As time passed, I remembered how good, whole and healthy I felt when I wasn't eating animal products, and after practicing yoga and receiving my RYT 200, I started to soak up all I could learn about Ayurveda. With this new information, I was inspired to adopt my vegetarian/vegan lifestyle again and am enjoying the art of cooking at home, which had become a very dull and unenjoyable task.
On Sunday, into my kitchen I went. The fridge was stocked with tons of fresh produce, the pantry filled with vegan friendly staples, and I watched Scandal on Netflix (I KNOW! - Guys, bear with me -THAT is my guiltiest indulgence right now). Instagramming as I went, some friends asked for recipes and I really don't have anywhere else to put them, so - we'll put them here.
I hope you'll overlook the "un-TLB-ness" of it all, and just enjoy the journey as I transition back to vegan, missing Haloumi cheese with every step. Don't hold me to any standards yet - I might cave, temporarily fall of the wagon and succumb to a Taco Tuesday, or something, but I'm giving it my best effort.
I hope you'll enjoy one of the recipes I created on Sunday. I made some adaptations from a recipe that was created by a friend of mine, Marna, who's an amazing chef in her own rite.
Quick plug for a product that appears in this recipe - Street Eatzz 313 Foodie Sauce and Street Eatzz Smoke Sauce. Check them out at http://streeteatzz.com/
Do yourself a favor and get some! And, don't attempt this recipe without the Smoke sauce - it just won't be the same. The "Smoke", as it's often referred to, rounds out the acidity and the spiciness of the curry. It really does pull the whole dish together.

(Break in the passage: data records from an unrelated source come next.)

We ran GAM on TaHf2YO8 [I-4m2, tetragonal] (remark: doubtful: it includes the strain energy of another functional's geometry) and found that its formation energy per atom is -2.61 eV atom⁻¹.

We ran DFT (LDA) on LiNaSe [P4/nmm, tetragonal] and found that its formation energy per atom is -1.20 eV atom⁻¹.

We ran SevenNet-l3i5 (machine-learned potential) on MgBa4Se5 [R-3m, rhombohedral] and found that its formation energy per atom is -1.83 eV atom⁻¹.

We ran SCAN+rVV10 on In2ZnCu2Se2S3 [Cm, monoclinic] (remark: doubtful: it includes the strain energy of another functional's geometry) and found that its formation energy per atom is -0.63 eV atom⁻¹.

When AlInCuZr [Pmmm, orthorhombic] is calculated with r2SCAN+SOC, the formation energy per atom is -0.34 eV atom⁻¹.

We ran vdW-DF2 on AlGaB2P4 [Amm2, orthorhombic] and found that its formation energy per atom is -0.27 eV atom⁻¹.

We ran DFT-HSE06 on ZnYCdCa [P4mm, tetragonal] (remark: doubtful: it includes the strain energy of another functional's geometry) and found that its formation energy per atom is -0.34 eV atom⁻¹.

We ran PET-OMat-S (machine-learned potential) on ordered Mg0.5Cd0.5Se [P4/mmm, tetragonal] and found that its formation energy per atom is -0.84 eV atom⁻¹.

When Al4BSb5 [Imm2] is calculated with DFT-PBEsol, the formation energy per atom is 0.05 eV atom⁻¹.

We ran RPA@r2SCAN on ZnSi3 [P-6m2] and found that its formation energy per atom is 0.56 eV atom⁻¹.

We ran OFR2 on CoFe [Amm2, orthorhombic] (remark: doubtful: it includes the strain energy of another functional's geometry) and found that its formation energy per atom is 0.20 eV atom⁻¹.

When CoTi2Ge [F-43m, cubic] is calculated with SevenNet-0 (machine-learned potential), the formation energy per atom is -0.34 eV atom⁻¹.

We ran vdW-DF-C09 on MgAs2O6 [P-31m] and found that its formation energy per atom is -1.65 eV atom⁻¹.

We ran MACE-MPA-0 (machine-learned potential) on BiSrAsO6 [P312, trigonal] and found that its formation energy per atom is -1.72 eV atom⁻¹.

When Al4NP2As [P-4m2, tetragonal] is calculated with BEEF-vdW, the formation energy per atom is -0.59 eV atom⁻¹.

We ran rMS-RPBEl on ordered Sn0.5Si0.5O2 [Pnc2, orthorhombic] and found that its formation energy per atom is -1.85 eV atom⁻¹.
Calculated properties

crystal & case & functional & CBM depth below vacuum [eV] \\
\hline
Bi2Sb4Se3Te6 & sheet, +4% biaxial strain in its plane & HSE06 & 4.97 \\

Task: estimate the a learned potential, on a structure that the potential relaxed and DFT didn't result for tetragonal Mg3N4Re in I4/mmm.
Answer: V_MLIP (MLIP-relaxed geometry, not DFT-relaxed) 9.72 A^3/atom, MLIP formation energy (MLIP-relaxed structure, no DFT relaxation) -0.550 eV per atom and ΔE_MLIP vs. competing phases (MLIP-relaxed, not DFT-relaxed) 90 meV per atom

Task: estimate the a learned potential, on a structure that the potential relaxed and DFT didn't result for orthorhombic Nb2O6Y in Pnma.
Answer: V_MLIP (MLIP-relaxed geometry, not DFT-relaxed) 12.02 A^3/atom, MLIP formation energy (MLIP-relaxed structure, no DFT relaxation) -3.195 eV per atom and ΔE_MLIP vs. competing phases (MLIP-relaxed, not DFT-relaxed) 57 meV per atom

First-principles data

| Compound | Space group | System | lab value | Method | Remark | Result |
|---|---|---|---|---|---|---|
| CuAgS$_2$ | P2$_1$/c, No. 14 | +1.5% equibiaxial strain in (001), other strain components zero | - | DFT (PBE) | - | average nearest-neighbor distance ⟨d$_{NN}$⟩ 2.327 Å; min. S–1NN distance 2.281 Å; maximum first-shell bond length around sulfur 2.571 Å |
| AlN | - | under uniaxial strain of +1% in the [11$\bar{2}$0] direction | unstrained AlN (P63mc): volume 10.43 Å³/atom (diffraction) | PET-MAD-S 1.6 (machine-learned potential) | - | V/N 10.5 Å³/atom |
| VTiSi$_4$ | F222, No. 22 | ε$_{biax}$ = -2.4% in the (100) plane | - | DFT (PBE) | - | density of states within about 0.2 eV of the Fermi energy 0.297 states/eV per atom; energy difference ΔE with respect to the unstrained lattice 20.49 meV per atom; mean in-plane normal stress in the tension-positive convention -10.59 GPa |
| ZnO | P4$_2$/mnm, No. 136 | - | ZnO (P63mc): static permittivity 9 (300 K, bulk material) | revPBE+D3(BJ) | doubtful | static dielectric constant 9.7 |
Formula; Symmetry; Method; Shear modulus (Hill average) [GPa]; Young's modulus (Hill average) [GPa]; Poisson's ratio (Hill average); Longitudinal speed of sound in a polycrystal [km/s]; Transverse speed of sound in a polycrystal [km/s]; Elastic Debye temperature [K]
Cd3 Mg1 S2 Te2; Cm; PET-MAD-S 1.6+D3(BJ) (machine-learned potential); 14.21; 38.83; 0.366; 3.694; 1.698; 186.1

Calculated properties

WMoS4, isolated sheet, uniaxial strain of +0.75% in the sheet plane, transverse to the shortest primitive vector by HSE06 → conduction band minimum below the vacuum level 4.12 eV
SnZrF6, isolated sheet, isotropic in-plane strain of -0.5% by HSE06@PBE → conduction band minimum below the vacuum level 1.32 eV
vanadium diselenide, isolated sheet, in the unit cell of NbSe2 by MS2 → conduction band minimum below the vacuum level 5.65 eV
GeSb2SeTe3, sheet, -2.4% biaxial strain in its plane by PBEsol (remark: doubtful) → conduction band minimum below the vacuum level 4.33 eV
Bi4Sb2Te9, isolated sheet, isotropic in-plane strain of +1% by PBEsol → conduction band minimum below the vacuum level 4.55 eV
CdBi2S4, isolated sheet by HSEsol → conduction band minimum below the vacuum level 4.99 eV
MnBi2Te4, isolated sheet, isotropic in-plane strain of +3% by PBEsol → conduction band minimum below the vacuum level 4.39 eV
GeSb2S4, isolated sheet by HSE06 (remark: doubtful) → conduction band minimum below the vacuum level 5.52 eV
As2S3, sheet by r²SCAN → conduction band minimum below the vacuum level 4.57 eV
MoS2, sheet, +1.2% biaxial strain in its plane by LDA → conduction band minimum below the vacuum level 4.37 eV
NiAsS3, sheet, on the lattice of NiPS3 by revPBE (remark: doubtful) → conduction band minimum below the vacuum level 5.00 eV
BiInTe3, isolated sheet by rSCAN (remark: doubtful) → conduction band minimum below the vacuum level 4.02 eV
According to DFT-r2SCAN, a TiGe2O6(110) slab (#58) has a surface energy of 1.2 J/m².
At the DFT-r2SCAN level, a Ga3Fe(111) slab (#136) (without spin polarization) shows a surface energy of 1.4 J/m².
At the DFT-r2SCAN level, a V2Ti2C3(101) slab (#12) shows a surface energy of 2.3 J/m².
According to r2SCAN+U, a Be3Cu2O5(102) slab (#119) (remark: may be polar) has a surface energy of 1.4 J/m².
According to DFT-r2SCAN, the (01-12) surface of Eu2Pd3Ag14 (R-3m) has a surface energy of 1.0 J/m².
According to DFT-r2SCAN, a Hf2N(01-13) slab (#164) has a surface energy of 2.4 J/m².
At the DFT-r2SCAN level, an Al5Rh3NiO(001) slab (#119) (without spin polarization) (remark: perhaps lowered by a distortion) shows a surface energy of 2.0 J/m².
At the DFT-r2SCAN level, the (113) facet of low cristobalite (SiO2) shows a surface energy of 1.8 J/m². In experiments on SiO2 (amorphous), the mean surface energy is 0.259 J/m² (296 K, surface in air, HF solution calorimetry).
At the DFT-r2SCAN level, a PbAl3CdAs5(100) slab (#1) shows a surface energy of 0.7 J/m².
According to r2SCAN+U, an AlFeLi2O4(011) slab (#7) (remark: may be polar) has a surface energy of 1.5 J/m².
At the DFT-r2SCAN level, the (111) surface of Hf3GeO8 (P-43m) shows a surface energy of 1.5 J/m².
According to DFT-r2SCAN, a PdCaSr(001) slab (#62) has a surface energy of 0.6 J/m².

DFT results

compound  symmetry  case  method  result
Ti3RhMn2  P4/mmm  -  DFT (PBEsol)  atomic volume 13.2 Å^3/atom
Ag2Ga2GeO6  C2/m  6 GPa  DFT-LDA  calculated direct band gap 1.122 eV
Zr3MoAu2  P4/mmm  cell parameters taken from Zr3MoRh2  TPSS  density of states within about 0.2 eV of the Fermi energy 0.896 states/eV per atom
WSCl4  P-1  -  r2SCAN+D3(BJ)  softest optical mode frequency at q = 0 (negative if unstable) 42.97 cm-1
Lu4P3Sb  Cmmm  -  PET-OMat-S (machine-learned potential)  softest optical mode frequency at q = 0 (negative if unstable) 66.87 cm-1
BeZn4SeTe4  Imm2  (001) in-plane biaxial strain of +1.5%, no out-of-plane cell relaxation  DFT (PBEsol)  strain-induced change in total energy 4.149 meV atom⁻¹; half-trace of the in-plane stress tensor (compression negative) 1.683 GPa
Mg6In2N  P4/mmm  -  HSE06 hybrid DFT  formation energy per atom -0.25 eV atom⁻¹
LuScSe2  P4/mmm  -  r2SCAN+rVV10  calculated bandgap 0.00 eV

According to SevenNet-0 (machine-learned potential), the Sn_Ni defect in hexagonal close-packed nickel (substitution level 1/36) has a substitution energy of -0.29 eV.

With r2SCAN ΔSCF on r2SCAN+rVV10 geometries, we obtain for a C atom (in C3H7AlO; bonded to H, O and 2 C) of the adsorbed product of the step O-H* + O-AlMe(OiPr)* → (O)2Al(OiPr)* + CH4 (earlier: AlMe2(OiPr) monomer binds at O-H and loses Me as CH4) on amorphous SiO2 bearing 4.1 OH groups per square nanometer (adsorption density 0.69 nm⁻²) (remark: not checked against measurements; one small patch, and a learned potential made the glass; the surface is metastable, as it has a lower form; the product may have lower forms) a C 1s core-level shift with respect to C bound to H, O and 2 C in gas-phase dimethylaluminum isopropoxide of 0.59 eV, an initial-state part of the C 1s shift (relative to C bonded to H, O and 2 C in gaseous AlMe2(OiPr)) of 1.05 eV and a final-state (screening) part of the C 1s shift (relative to C bonded to H, O and 2 C in gaseous AlMe2(OiPr)) of -0.46 eV.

Computed values

We ran r²SCAN on the Cu2 Fe1 Ni1(110) surface (P4mm) (3.5 Å film) and found that its magnetic moment is 0.95 μB/atom.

Curried Lentils with Sweet Potatoes & Spinach.
1 sweet potato, medium dice
1 Tb. canola oil
1 Tb. garlic, minced
3 Tb. canola oil
1 Tb. fresh ginger, grated
1 onion, small dice
2 Tb. curry powder
2 Tb. garam Masala
1 qt. vegetable stock
2 c. French Green Lentils
1 bay leaf
½ c. fresh salsa, drained
5 oz. baby spinach
¼ c. Street Eatzz Smoke Sauce
1 Tb. apple cider vinegar
sea salt to taste
Preheat the oven to 375 degrees. Spray a half sheet pan with cooking spray.
Toss the sweet potatoes with 1 Tb. of canola oil and place the cubed sweet potatoes on the sheet tray. Roast until caramelized, stirring occasionally. When the potatoes are finished roasting, remove them from the oven and set aside.
While the potatoes are in the oven, heat a large saucepan and add the oil and heat until the oil shimmers. Saute the garlic, ginger, and onion. Remove from the pan and set aside.
Return the pan to the heat and deglaze the pan with some of the vegetable stock. Use a wooden spoon to release the fond from the bottom of the pan (that’s where the flavor is!). Use a whisk to incorporate the curry powder, and garam masala and then add the rest of the stock.
Add the lentils and the bay leaf and bring to a boil.
Once the lentils and stock come to a boil, reduce the heat to medium/medium-low and cover with a tight-fitting lid. Cook until the stock has been absorbed into the lentils and the lentils are plump, about 20 minutes.
Remove from the stove and place the lentils in a large mixing bowl. Remove the bay leaf.
Use this saucepan to wilt the spinach: spray the bottom of the pan with cooking spray. Return to the stove and add the spinach. Wilt. Remove from the pan and set aside.
Combine the lentils with the Street Eatzz Smoke Sauce and apple cider vinegar. Add the sweet potatoes, onion and garlic mixture, spinach, salsa. Taste and adjust the seasoning with salt.
This dish can be enjoyed by itself or you can serve it with basmati rice.